Otherwise, society itself is penalized. Such was the case with one particular homeless person, who cost the state hundreds of dollars to prosecute and jail for 72 hours. He had no money for the then-$100 fine, nor a permanent address or transportation that might make alternative community service an option. He lacked even that means to pay his debt to society.
Judge Mirich reluctantly sentenced the man to three days in jail, although he and a public defender tried to work out an alternative. To the convicted jaywalker, going behind bars seemed most expedient, all things considered. Translated into dollars and cents, the cost of feeding and housing, transporting and protecting any among Los Angeles’ estimated 84,000 homeless whose infractions have truly harmed no one is staggering. Was he a luckless young guy hooked on alcohol or drugs? Was he an old veteran of the hard and dirty streets? “He was just a middleaged man,” recalls Judge Mirich, sitting on a curb in Peppertree Plaza by the San Pedro Municipal Building at Sixth and Beacon streets, with courtrooms on the sixth floor. Two constituents— homeless men—lounged on the grass nearby.
“He just gathered cans and bottles for recycling. As it turned out, I ended up keeping his belongings for him in a courtroom closet. And when it was all over, I asked myself: What have we really accomplished here?”
“This was 13, 14 years ago. I had just been appointed to the bench,” says Judge Mirich, the instigator of the Harbor Area’s first branch of Los Angeles Homeless Court, which will convene in July of this year. “You can’t really pinpoint one specific thing that caused me to be the sparkplug for this, but I have always remembered the homeless defendant who came to court with all that he owned in the world, ready to go to jail,” Judge Mirich explains.
The idea is not a new one. The offenses are generally petty and sometimes purely technical. The annual savings to law enforcement and the justice administration systems could be immense. Judge Mirich reluctantly sentenced the man to three days in jail, although he and a public defender tried to work out an alternative.
“Homeless people are transients and so they may have other warrants and such cases pending in other jurisdictions. They don’t have $100 for the fine nor the means to do community service and all of this is costing hundreds of dollars. It’s killing us in the system,” remarked Judge Mirich.
“Today, it costs the county $62.21 a day to keep a man or woman in jail,” says Judge Mirich. “Many of the homeless don’t show up in court. There are many reasons, both for that and their being homeless, an arrest warrant is issued. Add in the costs of that process and law enforcement time when they are picked up sooner or later, being processed into jail and then taken to court.
Add the cost of a court-appointed attorney to represent them.”

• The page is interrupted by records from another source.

Relaxed structures from a DFT study of the (33-67)[1-100] symmetric tilt grain boundary in hcp Ru

They can include metastable forms and reference structures, such as a clean host or a free molecule. Learned potentials proposed many of the starting structures, and made any amorphous part.

One form of the boundary (Ru148), relaxed in r2SCAN:
148
Lattice="4.6836 0 0 -2.3418 15.9085 0 0 0 27.3574" pbc="T T T"
Ru -1.567 15.058 0.242
Ru -0.769 12.579 0.476
Ru 3.13 10.051 0.602
Ru -0.777 7.495 0.683
Ru 3.104 4.935 0.793
Ru 3.907 2.416 1.004
Ru 0.765 15.849 1.29
Ru 1.574 13.393 1.605
Ru 0.8 10.878 1.733
Ru 1.553 8.322 1.808
Ru 0.776 5.766 1.88
Ru 1.554 3.223 2.057
Ru 0.75 0.714 2.364
Ru -0.751 14.184 2.707
Ru -1.543 11.676 2.831
Ru 3.11 6.584 2.947
Ru -0.777 9.138 2.894
Ru 3.913 4.039 3.062
Ru 3.083 1.463 3.42
Ru 1.606 14.962 3.905
Ru 0.792 12.466 4.002
Ru 0.759 7.382 4.101
Ru 1.586 9.925 4.061
Ru 1.557 4.841 4.16
Ru 0.719 2.299 4.459
Ru -0.722 15.785 5.037
Ru -0.759 10.682 5.128
Ru -1.53 13.246 5.109
Ru 3.061 3.105 5.239
Ru -0.801 5.624 5.166
Ru 3.11 8.135 5.151
Ru 4.047 0.671 6.389
Ru 0.714 3.922 6.389
Ru 1.555 6.385 6.389
Ru 0.767 8.912 6.389
Ru 1.593 11.474 6.389
Ru 0.829 14.07 6.389
Ru 3.061 3.105 7.539
Ru -0.801 5.624 7.612
Ru 3.11 8.135 7.627
Ru -0.759 10.682 7.65
Ru -1.53 13.246 7.669
Ru -0.722 15.785 7.741
Ru 0.719 2.299 8.32
Ru 1.557 4.841 8.618
Ru 0.759 7.382 8.677
Ru 1.586 9.925 8.717
Ru 0.792 12.466 8.777
Ru 1.606 14.962 8.874
Ru 3.083 1.463 9.358
Ru 3.913 4.039 9.717
Ru 3.11 6.584 9.831
Ru -0.777 9.138 9.884
Ru -1.543 11.676 9.947
Ru -0.751 14.184 10.071
Ru 0.75 0.714 10.414
Ru 1.554 3.223 10.721
Ru 0.776 5.766 10.898
Ru 1.553 8.322 10.97
Ru 0.8 10.878 11.045
Ru 1.574 13.393 11.173
Ru 0.765 15.849 11.488
Ru 3.907 2.416 11.774
Ru 3.104 4.935 11.986
Ru -0.777 7.495 12.095
Ru 3.13 10.051 12.176
Ru -0.769 12.579 12.302
Ru -1.567 15.058 12.536
Ru 1.558 1.629 12.833
Ru 0.772 4.133 13.065
Ru 1.554 6.678 13.187
Ru 0.787 9.23 13.27
Ru 1.569 11.775 13.392
Ru 0.784 14.28 13.624
Ru 3.909 0.85 13.921
Ru 3.11 3.329 14.154
Ru -0.788 5.858 14.281
Ru 3.119 8.414 14.362
Ru -0.762 10.973 14.471
Ru -1.565 13.492 14.683
Ru 1.577 0.06 14.969
Ru 0.768 2.516 15.284
Ru 1.542 5.03 15.412
Ru 0.788 7.587 15.487
Ru 1.566 10.142 15.559
Ru 0.788 12.685 15.736
Ru 1.591 15.195 16.043
Ru 3.093 1.724 16.386
Ru 3.885 4.232 16.51
Ru 3.118 6.771 16.573
Ru -0.768 9.325 16.625
Ru -1.571 11.87 16.74
Ru -0.741 14.446 17.099
Ru 0.736 0.947 17.583
Ru 1.55 3.443 17.68
Ru 0.755 5.983 17.74
Ru 1.583 8.526 17.78
Ru 0.785 11.067 17.839
Ru 1.623 13.61 18.137
Ru 3.064 0.124 18.716
Ru 3.872 2.663 18.788
Ru 3.101 5.226 18.807
Ru -0.768 7.773 18.83
Ru 3.143 10.285 18.845
Ru -0.719 12.804 18.918
Ru 1.513 1.838 20.068
Ru 0.748 4.435 20.068
Ru 1.575 6.997 20.068
Ru 0.787 9.524 20.068
Ru 1.628 11.987 20.068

The Homeless Court concept originated in 1988 at a Veterans Stand Down event in San Diego. Homeless veterans at this brand-new type of outreach program could clear up minor offenses and arrest warrants with judges and lawyers who volunteered for the duty. Judge Mirich attended a Long Beach Stand Down in the early ’90s with a colleague, onetime San Pedran John McCann, a Vietnam veteran and former LAPD officer grievously injured on duty and who’d eventually become an attorney.
“Homelessness is pretty pronounced. Especially when you come to work Monday morning and find people camped out on the courthouse steps,” says Judge Mirich. “I don’t want to take credit for something that’s not mine. And I am certainly not ‘a liberal’ in that sense. Homeless Courts are simply the answer to many problems. They’re an idea whose time has come.”
A decision has yet to be reached on whether the San Pedro Homeless Court’s jurisdiction will encompass Wilmington and Harbor City, but Judge Mirich noted officials in Long Beach courts have already asked if they might work out a deal to be included. A few people in Harbor Area alcohol and drug recovery programs who have qualified have already had cases resolved by traveling to downtown Los Angeles’ Homeless Court, where Judge Mirich says response in the legal community is positive and widespread.